DfID must ‘stand by its word’ and fund global road safety say MPs 

07/10/2011  | | Print

 
DFID Director General Michael Anderson, seen here at a Decade of Action event in April 2011, has publicly supported action on global road deaths. 
UK Prime Minister David Cameron has described the Decade of Action as ‘a vital opportunity…we simply cannot go on like this’.

An influential report by MPs published on 7 October calls on the UK Government to honour a financial commitment to support road safety in developing countries.

The House of Commons International Development Select Committee report reveals that the Department for International Development (DfID) has reneged on its pledge made in 2009 at the high-level Moscow Ministerial on global road safety to give grant support to protect vulnerable road users affected by donor-led road building projects in developing countries.

The report highlights that road crashes are forecast to become the leading cause of death for young people over five years old worldwide. Yet while the Government has acknowledged the scale of road casualties in developing countries, Ministers have decided not to release the £1.5 million pledged in 2009 to the World Bank Global Road Safety Facility.

The report says:

“DFID claims to place a high priority on road safety, yet it does not directly fund road safety work. It is failing to honour the pledge it made in 2009 to give grant support to the World Bank Global Road Safety Facility of £1.5 million. DFID should review its decision; it should stand by its word and find this funding.”

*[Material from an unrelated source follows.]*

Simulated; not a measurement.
{"material": "amorphous Si₉₅Sr₅ oxynitride with 48% N", "nominal_atomic_percent": {"N": 29.34, "O": 31.79, "Si": 36.93, "Sr": 1.94}, "how_its_cells_were_made": "The learned potential PET-MAD-S 1.6 cooled 6 melts of about 102 atoms (starting temperature 3700 to 4200 K) at 81 to 92 K/ps, with its pressure corrected to DFT's, to 45% of their starting temperature, and then to 300 K in a few ps. VASP, in r²SCAN+rVV10 without spin, then relaxed each glass's atoms and volume at 0 K. Springs kept the hot anions from pairing. So fast a quench leaves more disorder than a real glass has, and the composition may really crystallise or unmix.", "cell": "Number 5 of 6. One cell's values scatter about the glass's.", "atoms_in_the_cell": {"N": 30, "O": 33, "Si": 38, "Sr": 2}, "structure": {"method": "A learned potential's quench, last relaxed in r²SCAN+rVV10 by our DFT code.", "cubic_cell_side_angstrom": 10.866, "positions_angstrom": {"N": [[3.94, 1.81, 1.68], [10.71, 5.85, 2.27], [2.04, 10.77, 0.66], [1.14, 4.59, 4.39], [8.49, 3.43, 1.62], [10.23, 4.95, 6.44], [8.6, 1.54, 10.26], [1.64, 5.73, 0.06], [5.82, 10.54, 8.12], [6.77, 8.16, 7.95], [4.32, 6.07, 0.3], [10.71, 7.2, 4.47], [6.59, 3.38, 3.62], [8.0, 3.19, 6.08], [6.76, 5.6, 1.99], [8.75, 6.1, 8.48], [1.75, 2.0, 3.41], [5.23, 3.43, 6.13], [6.26, 8.24, 2.85], [2.71, 4.33, 2.03], [6.49, 6.37, 10.0], [8.45, 0.16, 7.7], [9.36, 8.92, 8.6], [9.15, 4.55, 4.03], [4.64, 1.07, 10.34], [6.66, 2.29, 8.3], [0.9, 8.37, 10.19], [0.09, 3.47, 2.24], [10.08, 9.91, 0.29], [5.86, 3.69, 0.64]], "O": [[2.44, 2.5, 5.95], [4.51, 8.47, 9.44], [7.56, 9.95, 10.21], [3.44, 3.57, 10.46], [9.51, 2.71, 8.08], [8.29, 9.95, 4.0], [9.61, 4.23, 10.39], [10.79, 1.83, 0.58], [6.7, 5.14, 7.5], [8.09, 0.31, 1.7], [10.25, 9.62, 6.04], [5.4, 10.59, 4.06], [8.44, 1.64, 4.06], [0.14, 5.91, 9.0], [5.42, 5.69, 4.33], [0.82, 8.54, 2.09], [9.13, 8.14, 2.42], [3.02, 4.4, 7.48], [3.97, 3.37, 4.0], [2.3, 6.88, 8.4], [1.84, 8.8, 5.57], [4.64, 6.25, 8.27], [4.0, 1.88, 7.91], [3.25, 6.59, 5.96], [10.42, 0.59, 2.87], [0.12, 7.4, 7.02], [4.4, 9.87, 1.71], [10.71, 2.5, 5.62], [0.39, 0.16, 8.12], [3.9, 8.41, 4.03], [4.26, 8.84, 6.7], [7.74, 7.06, 4.31], [9.48, 7.11, 10.79]], "Si": [[3.13, 2.8, 2.76], [10.6, 7.51, 2.74], [2.99, 4.96, 0.46], [3.69, 0.24, 0.93], [6.65, 3.58, 7.12], [5.3, 1.15, 8.73], [0.92, 9.5, 0.7], [10.53, 5.43, 4.79], [6.42, 6.58, 3.38], [9.4, 2.77, 0.28], [6.89, 3.85, 2.0], [4.58, 2.59, 0.29], [5.21, 8.98, 8.01], [8.64, 10.83, 0.19], [4.97, 9.36, 3.17], [5.93, 5.47, 0.48], [7.89, 8.45, 3.41], [1.18, 4.73, 2.63], [0.3, 8.32, 5.7], [7.69, 9.59, 8.58], [1.28, 2.91, 4.87], [3.34, 8.18, 5.52], [8.84, 0.38, 3.13], [0.44, 1.82, 2.23], [10.03, 10.2, 7.6], [8.1, 3.23, 4.39], [3.27, 6.01, 7.46], [5.29, 4.06, 4.52], [4.83, 6.91, 9.77], [10.05, 8.56, 10.09], [9.67, 3.33, 6.59], [9.58, 5.76, 9.92], [8.31, 1.65, 8.57], [7.11, 6.47, 8.4], [1.43, 6.82, 9.76], [3.68, 3.06, 6.82], [9.64, 4.46, 2.4], [10.16, 6.18, 7.56]], "Sr": [[6.68, 0.51, 5.72], [1.66, 1.45, 9.47]]}}, "density": {"method": "The volume that VASP's r²SCAN+rVV10 gave after the learned potential's quench.", "known_error": "It was 4% from the measured density (root mean square) in 45 oxide glasses and dense films.", "g_per_cm3": 2.84}, "thermal_conductivity": {"method": "Calculated by the harmonic theory of Allen and Feldman, in r²SCAN+rVV10 without spin, by our plane-wave PAW DFT code. That relaxed the cell's atoms again at its volume, to 0.003 eV/Å, and found its force constants by perturbation theory, at 500 eV and Γ. They were interpolated to 4×4×4 wavevectors, with the long-ranged forces of the Born charges. A mode's diffusivity sums its couplings to the others by the heat flux, and we gave that sum's delta function a Gaussian's standard deviation of 1.6 meV, which is four spacings of the lower half of the modes. The modes have Bose–Einstein statistics, and the structure is frozen at every temperature. Anharmonicity, the long free paths of sound waves, any electrons' heat and a film's interfaces are left out.", "known_error": "It usually reads low, and it failed its check on films. For about 55 bulk oxide glasses at room temperature, it gave a median 0.8 of the measured value, and 0.65 to 1.1 for eight in ten. About a quarter of those were measured as diffusivities, which we multiplied by our own heat capacities. For 19 oxide and nitride films the median was 0.8 too, but that range was 0.5 to 1.6, and it predicted the changes between one laboratory's films no better than assuming none. In–Zn and In–Ga–Zn oxides read 0.45 to 0.75, and no oxide of Hf or Zr could be checked. Other temperatures are nearly unchecked, and the cold values can be much lower still, as Si₃N₄'s was at 100 K.", "at_300_k_w_per_m_k": 1.04, "along_x_y_and_z_at_300_k_w_per_m_k": [1.07, 1.06, 0.998], "by_temperature_w_per_m_k": {"100 K": 0.412, "150 K": 0.639, "200 K": 0.812, "250 K": 0.943, "300 K": 1.04, "400 K": 1.18, "500 K": 1.27, "600 K": 1.33}}, "dielectric_response": {"method": "Perturbation theory in r²SCAN+rVV10 by our DFT code, on a shifted 2×2×2 mesh, with the ions' part from the harmonic modes at Γ. One soft mode can dominate that part in a cell.", "known_error": "These weren't themselves checked against measurements. In 356 oxide cells both constants were a median 2% above those of a method in VASP, whose static constant erred by about 25% against measured oxides. That one was 1.6 to 1.8 times too high for five of nine films with much La or Zr, and only 0.4 to 0.6 of the four highest measured constants, those of Nb₂O₅, SrTa₂O₆, LaLuO₃ and a bismuth borate.", "electronic_dielectric_constant": 3.07, "static_dielectric_constant": 6.81, "mean_born_charges_e": {"N": -2.2, "O": -1.84, "Si": 3.2, "Sr": 2.52}}, "run_times": ["r²SCAN+rVV10 relaxation, perturbation theory with a field and Allen–Feldman sums in our DFT code (103 atoms): 371 s on 16 vCPUs (AMD EPYC)."]}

The independent Commission for Global Road Safety, chaired by Lord Robertson of Port Ellen, gave evidence to the Commons International Development Committee highlighting that DfID had failed to provide the promised support for the Facility.

In response to the report, David Ward, Executive Secretary of the Commission and FIA Foundation Director General said:

“It is astonishing that the Government has dropped this commitment to road safety. DfID has actually acknowledged that road traffic injuries, which kill more people than Malaria, must be a priority yet is failing to provide any serious support to international efforts to tackle this crisis. We commend MPs on the Development Select Committee for calling on Ministers to honour the pledge.”

The UK Government was one of the signatories to the United Nations Decade of Action for Road Safety, which aims to save five million lives and prevent 50 million serious injuries on the world’s roads over the next 10 years.

During the launch of the Decade of Action earlier this year, Prime Minister David Cameron said that reducing the death rate in developing countries must be an “urgent priority for the international community”.

The International Development Select Committee report said that in reviewing the evidence it had been “struck by the high burden of deaths caused by road traffic accidents in developing countries”. The Committee now intends to carry out a fuller inquiry into DfID’s support for road safety, the report says.